- [EXERCISE OBJECTIVE]
Return the lines below in which the string "theoretical" occurs.

++++++++++++++++++++

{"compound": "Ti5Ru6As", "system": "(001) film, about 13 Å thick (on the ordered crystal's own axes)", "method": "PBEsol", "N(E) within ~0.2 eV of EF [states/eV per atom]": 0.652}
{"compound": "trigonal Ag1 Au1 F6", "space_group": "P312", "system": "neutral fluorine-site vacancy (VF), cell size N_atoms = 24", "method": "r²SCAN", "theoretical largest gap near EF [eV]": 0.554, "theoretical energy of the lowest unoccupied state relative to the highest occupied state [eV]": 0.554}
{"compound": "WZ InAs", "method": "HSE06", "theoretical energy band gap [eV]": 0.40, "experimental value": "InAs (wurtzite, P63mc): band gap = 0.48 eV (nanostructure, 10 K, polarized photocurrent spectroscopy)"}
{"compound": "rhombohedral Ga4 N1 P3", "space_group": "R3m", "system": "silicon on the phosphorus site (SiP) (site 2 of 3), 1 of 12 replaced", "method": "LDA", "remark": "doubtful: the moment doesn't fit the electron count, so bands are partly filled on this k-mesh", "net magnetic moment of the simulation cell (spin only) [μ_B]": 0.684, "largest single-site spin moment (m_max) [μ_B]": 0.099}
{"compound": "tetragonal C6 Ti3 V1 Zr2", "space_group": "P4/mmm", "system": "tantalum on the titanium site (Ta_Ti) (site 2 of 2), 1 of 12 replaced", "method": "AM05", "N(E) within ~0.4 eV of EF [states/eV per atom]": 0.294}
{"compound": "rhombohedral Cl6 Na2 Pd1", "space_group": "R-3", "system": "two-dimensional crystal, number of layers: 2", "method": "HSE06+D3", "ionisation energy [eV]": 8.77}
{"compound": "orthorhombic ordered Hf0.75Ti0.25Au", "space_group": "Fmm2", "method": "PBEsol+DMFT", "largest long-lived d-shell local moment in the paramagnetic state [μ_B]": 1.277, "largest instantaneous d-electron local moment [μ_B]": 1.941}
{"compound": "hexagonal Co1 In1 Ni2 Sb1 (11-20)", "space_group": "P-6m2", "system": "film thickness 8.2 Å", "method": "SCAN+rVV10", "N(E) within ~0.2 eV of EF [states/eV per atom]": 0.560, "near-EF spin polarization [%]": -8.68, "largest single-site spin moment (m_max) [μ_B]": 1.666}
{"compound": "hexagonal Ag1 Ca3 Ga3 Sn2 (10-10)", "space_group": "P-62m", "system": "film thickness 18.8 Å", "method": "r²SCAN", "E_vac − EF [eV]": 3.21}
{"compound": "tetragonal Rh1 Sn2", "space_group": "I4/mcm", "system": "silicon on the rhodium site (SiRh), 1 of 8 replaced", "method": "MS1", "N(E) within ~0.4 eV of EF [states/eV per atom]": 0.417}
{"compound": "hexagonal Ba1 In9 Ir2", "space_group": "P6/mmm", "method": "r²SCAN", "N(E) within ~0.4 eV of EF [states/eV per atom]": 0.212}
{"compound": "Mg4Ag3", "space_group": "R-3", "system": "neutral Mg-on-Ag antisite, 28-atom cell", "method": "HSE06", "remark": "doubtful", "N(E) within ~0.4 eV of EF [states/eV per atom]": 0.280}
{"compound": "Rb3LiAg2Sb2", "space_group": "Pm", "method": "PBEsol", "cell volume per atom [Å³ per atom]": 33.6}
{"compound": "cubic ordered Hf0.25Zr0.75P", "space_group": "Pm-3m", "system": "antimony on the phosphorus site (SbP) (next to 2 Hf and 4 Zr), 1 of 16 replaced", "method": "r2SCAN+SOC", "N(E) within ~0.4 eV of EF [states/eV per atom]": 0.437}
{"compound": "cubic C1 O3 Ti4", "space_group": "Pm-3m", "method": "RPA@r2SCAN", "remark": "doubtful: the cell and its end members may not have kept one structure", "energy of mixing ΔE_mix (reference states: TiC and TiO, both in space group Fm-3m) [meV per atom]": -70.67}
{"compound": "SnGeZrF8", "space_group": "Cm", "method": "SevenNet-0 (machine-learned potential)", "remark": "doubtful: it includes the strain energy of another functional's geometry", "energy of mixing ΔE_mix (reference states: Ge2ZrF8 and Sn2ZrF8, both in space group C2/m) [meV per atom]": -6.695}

++++++++++++++++++++

- [SOLUTION]
{"compound": "trigonal Ag1 Au1 F6", "space_group": "P312", "system": "neutral fluorine-site vacancy (VF), cell size N_atoms = 24", "method": "r²SCAN", "theoretical largest gap near EF [eV]": 0.554, "theoretical energy of the lowest unoccupied state relative to the highest occupied state [eV]": 0.554}
{"compound": "WZ InAs", "method": "HSE06", "theoretical energy band gap [eV]": 0.40, "experimental value": "InAs (wurtzite, P63mc): band gap = 0.48 eV (nanostructure, 10 K, polarized photocurrent spectroscopy)"}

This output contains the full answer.